People struggling to make mortgage repayments still behave like ostriches rather than deal with thei...
People struggling to make mortgage repayments still behave like ostriches rather than deal with their problems, according to a joint report by the Building Societies Association and charity Shelter.
"Mutual Advice – BSA and Shelter's guide to mortgage arrears" shows that 91% of those who have a mortgage say that if they had problems making their payments they would contact their mortgage lender.
However, reality bring other reactions as the majority of customers do not contact their lender when faced with difficulties, BSA and Shelter say.
Ben Jackson, director of External Affairs at Shelter, says that "there is a worrying contradiction between what people think they will do and what they actually do when faced with mortgage arrears".
"Having difficulty paying for your home is a particularly stressful and traumatic experience - there is a real fear that it could ultimately lead to the devastating outcome of homelessness," he says.

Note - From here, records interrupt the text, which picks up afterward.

DFT results

[r²SCAN] Na3BO3 (P63/m, #176): mean atomic volume = 12.1 A^3/atom [measured: Na3BO3 (P21/c): volume = 12.18 Å³/atom (diffraction)]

Within HSE, VCsAsPS₇ (P1, No. 1) is found to have a density of 2.803 g/cc, a ⟨d_NN⟩ of 2.257 Å, a lattice parameter a of 6.525 Å, a lattice constant b of 6.645 Å, a unit cell dimension c of 7.127 Å and a P–neighbour distance averaged over the 4 closest atoms of 2.039 Å.
Within HSE, Bi₃Cs₃S₃Te₂Se (Cm, No. 8) is found to have a density of 5.825 g/cc, a ⟨d_NN⟩ of 3.014 Å, a lattice parameter a of 7.544 Å, a lattice constant b of 13.08 Å, a unit cell dimension c of 8.794 Å and a lattice angle β of the conventional cell of 106.9 deg.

Computed values

Crystal	Symmetry	Theory	Calculated band-gap energy [eV]
NH4Mg(HSO4)(SO4)·2H2O	P-1	DFT-HSE06	7.46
Calculated properties

Crystal; Symmetry; Case; Method; Remark; Result; measured
CaTa₂O₆; C2/m; -; r2SCAN meta-GGA; -; electron effective mass 1.22 electron masses; -
BaRhCoSb2; I-4m2; -; r2SCAN meta-GGA; -; lowest optical phonon at the zone centre (negative if imaginary) 51.38 cm⁻¹; -
Ta2MoPd; Fm-3m; -; DFT (PBEsol); -; "density of states within about 0.2 eV of the Fermi level 1.038 states/eV per atom; mean Fermi velocity 3.668 10⁵ m/s; shear modulus (Hill average) 67.25 GPa; Young's modulus (Hill average) 184.2 GPa; elastic constant C11 284.9 GPa; elastic constant C12 209.9 GPa"; -
CsSeO₄; P1̄; -; DFT (PBEsol); -; "lowest optical phonon at the zone centre (negative if imaginary) 33.96 cm⁻¹; mean electronic relative permittivity 2.601; long-wavelength refractive index (mean over directions) 1.613"; -
Pb4S2SeTe; P4mm; -; HSE06 hybrid DFT; -; calculated band gap 0.79 eV; -
HfTaNb; I4mm; -; DFT (PBEsol); -; volume 18.9 Å³ per atom; -
YRh₄P₃; P4/mmm; in the unit cell of CaRh₄P₃; DFT (PBEsol); -; density of states within about 0.2 eV of the Fermi level 0.447 states/eV per atom; -
W₂MoPt; P4/mmm; -; r2SCAN meta-GGA; -; volume 15.5 Å³ per atom; -
Mg2CuAlSe4; I-42m; -; PBEsol+D3; -; hole mass (harmonic mean over directions) 0.634 m_e; -
GeS₂; I4̄2d; (001) biaxial strain, ε = -1.5%; HISS; -; volume 23.6 Å³ per atom; unstrained GeS2 (I-42d): volume 22.88 Å³/atom (diffraction)
NbAu2; I4/mmm; -; MACE-MPA-0 (machine-learned potential); without LO-TO splitting; highest zone-center phonon 188 cm⁻¹; -
Ta₂O₅; Pmmn; -; r2SCAN meta-GGA; doubtful: two programs disagree under PBEsol; "mean lattice thermal conductivity at 300 K 12.23 W/(m K); mean lattice thermal conductivity at 300 K with a single isotope of each element 12.24 W/(m K)"; Ta2O5 (phase not stated): thermal conductivity 0.12 W/(m K) (cross-plane, 0.5-2.0 um sputtered film on silicon)
SrSi2-type BaSi₂; -; (001) biaxial strain, ε = +2.4%; HSE06 hybrid DFT; -; calculated band gap 0.31 eV; unstrained BaSi2 (phase not stated): band gap 1.3 eV (indirect, approximate)
Rb₄Pd₂AsP₃; Pm; -; DSH; -; calculated band gap 2.04 eV; -
HgTaPd; P4/nmm; -; r2SCAN meta-GGA; without LO-TO splitting; highest zone-center phonon 202 cm⁻¹; -
Cs₂RbRhCl₆; Fm3̄m; -; DFT-LDA; -; volume 28.7 Å³ per atom; -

The (001) facet of NpB$_{12}$ (neptunium dodecaboride) in Fm$\bar{3}$m (11.1 Å film) was studied in PBEsol+SOC (remark: doubtful), where its specific surface energy equals 4.11 J m-2.

Ti3Ru3IrPt2Sn3 in Imm2 was studied in PBEsol, where its bulk elastic modulus equals 218 GPa.

the (11$\bar{2}$0) Bi$_2$La$_3$Te surface in P$\bar{3}$m1 (4.6 Å film) was studied in HSE06, where its calculated energy gap equals 0.00 eV.

the (100) Al$_2$Ni$_2$Sc surface in P4/nmm (3.8 Å film) was studied in r2SCAN+rVV10, where its DOS near E$_F$ (about ±0.2 eV) equals 0.625 states/eV per atom.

AlCuLi4Se4 (#121)
functional: r2SCANh
formation energy: -1.12 eV/atom

Ga3NiLu2 (#8)
functional: r2SCAN meta-GGA
calculated band gap: 0.00 eV

AlLiC (#62)
functional: r2SCAN+rVV10
formation energy: -0.24 eV/atom

matlockite (lead chlorofluoride)
functional: r2SCAN meta-GGA
electronic permittivity by r2SCAN: 4.28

r2SCAN+rVV10 gives CdCN3H6I3 (Cc, #9) a CBM effective mass of 0.42 mₑ.

r2SCAN+rVV10 gives C15H19NO4S (P2_1, #4) a CBM effective mass of 10.00 mₑ.

r2SCAN+rVV10 predicts that C5H3N3 (P212121) has a CBM effective mass of 5.60 mₑ.

r2SCAN+U gives CaNiCoO(PO4)2 (Pm) a CBM effective mass of 4.10 mₑ.

r2SCAN+rVV10 gives PuRaBr6 (R-3, #148) a CBM effective mass of 14.00 mₑ.

r²SCAN predicts that TaLiO3 (Cmcm, #63) has a CBM effective mass of 0.57 mₑ.

r²SCAN predicts that Ba2CeTa2N6 (I4/mmm) has a CBM effective mass of 2.60 mₑ.

r2SCAN+rVV10 predicts that SnCuLa3Se7 (P6_3, #173) has a CBM effective mass of 0.78 mₑ.

r2SCAN+U+rVV10 predicts that WLiKBr6 (P-31c, #163) has a CBM effective mass of 2.10 mₑ.

r2SCAN+rVV10 predicts that AuLa3SiSe7 (P6_3, #173) has a CBM effective mass of 0.91 mₑ.

r2SCAN+rVV10 predicts that Cs2Ni3Te4 (Fmmm) has a CBM effective mass of 0.91 mₑ.

r2SCAN+rVV10 predicts that TiKCsS3 (C2/c, #15) has a CBM effective mass of 5.20 mₑ.

r²SCAN predicts that GaBiO3 (Cm, #8) has a CBM effective mass of 0.40 mₑ.

r2SCAN+rVV10 predicts that RbFrBr2 (R-3m, #166) has a CBM effective mass of 0.36 mₑ.

r²SCAN predicts that CoMnCr4S8 (F-43m) has a CBM effective mass of 1.40 mₑ.

r²SCAN gives Ag2GeF6 (P2_1/c, #14) a CBM effective mass of 0.50 mₑ.

r2SCAN+rVV10 gives PtLaCl (R-3m, #166) a CBM effective mass of 3.90 mₑ.

r2SCAN+rVV10 gives NpCsGe2Br8 (R-3, #148) a CBM effective mass of 5.60 mₑ.

r2SCAN+rVV10 predicts that ZrAg2BaS4 (I222, #23) has a CBM effective mass of 0.79 mₑ.

r2SCAN+rVV10 predicts that RbCs2I3 (P-3m1, #164) has a CBM effective mass of 0.35 mₑ.

r2SCAN+rVV10 gives ordered Ba0.75Ca0.25Te (Cmmm, #65) a CBM effective mass of 0.41 mₑ.

r2SCAN+U predicts that InCoO3 (Pnma, #62) has a CBM effective mass of 1.40 mₑ.

r²SCAN gives NaF2 (Immm, #71) a CBM effective mass of 3.10 mₑ.

r2SCAN+U+rVV10 gives VLi2KCl6 (R-3, #148) a CBM effective mass of 12.00 mₑ.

First-principles data

Crystal & Symmetry & Theory & Average volume per atom [A^3/atom] & measured \\
\hline
BaCu2O4 & Cmmm, #65 & HSE06+D3 & 15.1 & - \\
ScHfIrPtSb2 & R3m & r²SCAN+rVV10 & 20.9 & - \\
Cd2NiO4 & C2/m, #12 & r²SCAN+U & 12.3 & - \\
BaPTe3 & P2_1/c, #14 & DFT (r2SCAN) & 36.2 & - \\
ThBiSb & Pnma, #62 & r²SCAN+rVV10 & 30.6 & - \\
RuTe2 & Pa-3, #205 & DFT (r2SCAN) & 22.3 & volume 21.75 Å³/atom (diffraction) \\
Sr2Pd9Sb3 & C2/c, #15 & DFT (r2SCAN) & 19.2 & - \\
Ba4La2Zn & I4/mmm, #139 & DFT (r2SCAN) & 48.9 & - \\
CsCu3O2 & P-3m1, #164 & hybrid DFT (HSE06) & 22.6 & volume 21.65 Å³/atom (diffraction) \\
Cu3AgP8 & P1, #1 & DFT (r2SCAN) & 16.8 & - \\
Sc2NbN3 & I4/mmm, #139 & DFT (r2SCAN) & 11.0 & - \\
Mg2Ti3O8 & P4_332, #212 & PBE0 & 11.4 & - \\
NiTa2O6 & Pbcn & r²SCAN+U & 11.2 & NiTa2O6 (P42/mnm): volume 11.33 Å³/atom (diffraction) \\
Hf3Ti2GeO12 & I4_1/a, #88 & DFT (r2SCAN) & 10.5 & - \\
LiGa7N7H & P3m1, #156 & hybrid DFT (HSE06) & 11.4 & - \\
Ag3Ge2Si3P6 & I-43m, #217 & DFT (r2SCAN) & 19.0 & - \\
CsTlCu2O2 & Pmmn & r²SCAN+U & 22.5 & - \\
HfTaCP & P-6m2, #187 & DFT (PBEsol) & 13.9 & - \\
Mo3Re & Pm-3n, #223 & DFT (r2SCAN) & 15.6 & - \\
Rb3CuTiS4 & C222_1, #20 & hybrid DFT (HSE06) & 30.7 & - \\
LuPtSn & P-62m & DFT (r2SCAN) & 20.8 & - \\
HgZn4Te5 & R3m, #160 & HSE06+D3 & 28.7 & - \\
Ba4AgHgSnSb & P4/mmm & r²SCAN+rVV10 & 35.9 & - \\
Sb3O3(BO3) & P-1, #2 & hybrid DFT (HSE06) & 21.0 & - \\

formula; symmetry; theory; remark; ΔE_f [eV per atom]
MgBiSbF12; P1; PET-MAD-S 1.6+D3(BJ) (machine-learned potential); -; -2.57
monoclinic RuAsTe; P2₁/c, #14; WC; doubtful: it includes the strain energy of another functional's geometry; -0.41
Nb3Mo4; R-3m; mBEEF; doubtful: it includes the strain energy of another functional's geometry; -0.13
cubic NiGaP; F4̄3m, #216; HSE06; doubtful: it includes the strain energy of another functional's geometry; -0.34
tetragonal FeCu₂In₄; I4/mmm, #139; HSE06; not the ground state; 0.08
triclinic Hg₂Zn₃CdSe₆; P1, #1; PBEsol; -; -0.49
orthorhombic PtSiS; Pca2₁, #29; r2SCAN; -; -0.84
orthorhombic Ta₂NbW₃; Cmmm, #65; r2SCAN; -; -0.05
tetragonal TaPt₈; I4/mmm, #139; SevenNet-0 (machine-learned potential); -; -0.39
rhombohedral NaScTiPbO₆; R3, #146; PBEsol; -; -2.37
hexagonal ZrRuSn; P6̄2m, #189; HSE06; doubtful: it includes the strain energy of another functional's geometry; -0.72
Ag2TeI6; R-3; PET-OMat-S+D3(BJ) (machine-learned potential); -; -0.45
orthorhombic LaYGaGe; Amm2, #38; r2SCAN; -; -0.86
YLa; P-3m1; WC; doubtful: it includes the strain energy of another functional's geometry; 0.05
Na4HgP2; R-3m; PET-OMAD-S (machine-learned potential); -; -0.35
hexagonal Ti₄SnN₂O; P6̄m2, #187; OFR2; -; -1.73
rhombohedral Ga₂Al₃P₃As₂; R3m, #160; PBEsol; -; -0.45
In2Al3N5; R-3m; MACE-MPA-0 (machine-learned potential); -; -0.53
Al6AsN5; P31m; PET-OMAD-S (machine-learned potential); -; -1.16
monoclinic BaOCl; C2/m, #12; r2SCAN+rVV10; doubtful: it includes the strain energy of another functional's geometry; -2.54
ZrHgS2; R-3m; LDA; doubtful: it includes the strain energy of another functional's geometry; -1.17
Nb3Pd; Pm-3n; PET-OMat-S (machine-learned potential); -; -0.14
hexagonal niobium diselenide; P6₃/mmc, #194; optB88-vdW; -; -0.86
rhombohedral Mg₂NH; R3̄m, #166; PET-OMat-S (machine-learned potential); -; -0.54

We ran PW91 on cubic perovskite YAlO3 (Pm-3m) and found that its electron band mass is 0.47 m₀.
We ran revTPSS on In4Al2P5Sb (Cm) (remark: doubtful: it includes the strain energy of another functional's geometry) and found that its formation energy per atom is -0.19 eV atom⁻¹.
We ran rigid-ion Morse (force field) on Mg5ZnO6 (C2/m) (+2.4% isotropic strain within the (001) plane) and found that its V/N is 9.8 Å³/atom.
We ran PBE+U on LiCuNiF4 (Imma) and found that its formation energy per atom is -2.18 eV atom⁻¹.
When HfZrO4 (Pc) (+1.5% isotropic strain within the (001) plane) is calculated with GGA-PBE (remark: doubtful), the hole effective mass m_h* harmonically averaged over directions is 2.342 m₀.
We ran r²SCAN on RbAu3S2 (C2/m) (under uniaxial strain of -2.25% in the [010] direction) and found that its maximum first-shell S–neighbour separation r_max is 2.319 Å and its mean transverse strain ε_trans is 0.262 %.
We ran GGA-PBE on NiZnInSb (P3m1) (+0.5% isotropic strain within the (0001) plane) and found that its cell parameter a is 4.264 Å, its lattice constant c is 5.067 Å, its mass density is 7.508 g/cm3, its average nearest-neighbor distance is 2.602 Å, its shortest In–X distance (X in the first shell) is 2.686 Å and its maximum first-shell In–neighbour separation r_max is 2.863 Å.
When EuSiCO (P3m1) is calculated with SevenNet-l3i5 (machine-learned potential), the lowest zone-center optical phonon frequency (negative if imaginary) is -215.8 cm⁻¹.
When Li3PSeS3 (Aem2) is calculated with MACE-MPA-0+D3(BJ) (machine-learned potential), the Hill shear modulus is 11.88 GPa, the Young's modulus (Voigt–Reuss–Hill average) is 32.08 GPa, the frequency of the highest optical mode at Γ in the computed cell is 525.3 cm⁻¹ and the energy relative to the ordered Cm structure is -2.025 meV/atom.
When CdHgTe2 (R3m) (under uniaxial strain of -0.5% in the [1-100] direction) is calculated with GGA-PBEsol, the mean transverse strain ε_trans is 0.177 %.
When LuCuNBr (P3m1) (using the LuCuNI cell parameters) is calculated with HSE06+D3(BJ), the theoretical minimum direct band gap is 3.385 eV.
We ran PET-OMAD-S (machine-learned potential) on ScInAl2As4 (P3m1) (+0.75% isotropic strain within the (0001) plane) and found that its V/N is 25.6 Å³/atom.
{"formula": "orthorhombic SnAl5Fe4Mn2", "sg": "Imm2", "xc": "r2SCAN", "mean distance from Al to its 6 nearest neighbours [Å]": 2.569}
{"formula": "monoclinic VAlO4", "sg": "C2/m", "xc": "HSE06", "mean distance from Al to its 6 nearest neighbours [Å]": 1.889}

| compound | symmetry | system | theory | result | experimental value |
|---|---|---|---|---|---|
| GaFeMgO4 | Imma | (110) facet | r2SCAN+U | ionization potential (IP) 5.74 eV | - |
| Sr3N2 | Ia-3 | - | r²SCAN | formation enthalpy -0.66 eV atom⁻¹ | Sr3N2 (phase not stated): formation enthalpy -394 kJ/mol (298 K) |
| PtMgO3 | R-3 | - | r²SCAN | D_calc 8.25 g/cm^3; energy relative to competing phases 18 meV/atom; atomization energy per atom 4.76 eV atom⁻¹ | - |
| FeCoBi2O6 | P4mm | - | HSE | calculated Eg^dir 3.16 eV; D_calc 7.88 g/cm^3; energy relative to competing phases 30 meV/atom | - |
| Pt2Se3 | R-3m | - | optB86b-vdW | net magnetic moment μ 0.00 μB per atom | - |
| SrAs2O6 | P-31m | - | AFQMC on cohesion (against r2SCAN) | cohesive energy correction ΔE_coh from AFQMC 0.04 eV atom⁻¹ | - |
| CdSr2TeO6 | C2/m | - | AFQMC on the volume (with the RPA's size correction) | B_AFQMC 135 GPa; equilibrium volume V0 from auxiliary-field QMC 13.62 Å3/atom; volume correction ΔV/V from AFQMC -1.1 % | - |
| TiBe | Pm-3m | (310) surface | r²SCAN | specific surface energy 2.83 J/m^2 | - |
| PdCuS2 | Pmna | - | r²SCAN | calculated band gap 0.00 eV | - |
| GaPtY | Pnma | - | r²SCAN | rigidity modulus 33.7 GPa; modulus of elasticity in tension 92.7 GPa | - |
| Sr4LaO10B3 | Cm | - | r²SCAN | D_calc 4.31 g/cm^3; energy relative to competing phases 9 meV/atom; atomization energy per atom 6.39 eV atom⁻¹ | - |
| Gd2MoO6 | C2/c | - | r2SCAN+U | volume 13.2 Å3/atom | - |
| Be3Fe | Pm-3m | (221) facet | r²SCAN | specific surface energy 2.87 J/m^2 | - |
| Li2Cr2O7 | C2/c | - | the RPA on the volume (on r2SCAN's orbitals) | RPA atomic volume 13.04 Å3/atom | - |
| antifluorite Mg2Si | - | - | the RPA on the bulk modulus (on r2SCAN's orbitals) | RPA bulk modulus 56.8 GPa | bulk modulus 57 GPa |
| InBi3Se6 | R3m | - | rev-vdW-DF2 | calculated band gap 0.39 eV | Bi1.5In0.5Se3 (alloy, R-3m): band gap 0.6 eV (film, optical) |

But burying your head in the sand is not the solution. Shelter and BSA urge people who are currently experiencing mortgage arrears or those who predict problems will arise to "act now" as it often will make the process easier, and will help customers to keep their home.
People who turn a blind eye to their problems might face even more difficulties in the future, the report adds.
Adrian Coles, director general of the BSA, says that building societies do not want to repossess people's homes, and will do everything they can to reschedule payments and help someone organise their finances.
"During that first call to their building society, it is important for the mortgage arrears process to be two-way, with the customer being totally honest about their financial situation."
Despite a 53% drop in mortgage arrears over the last five years, there are still nearly 110,000 homeowners finding it hard to pay for their mortgages, the report says.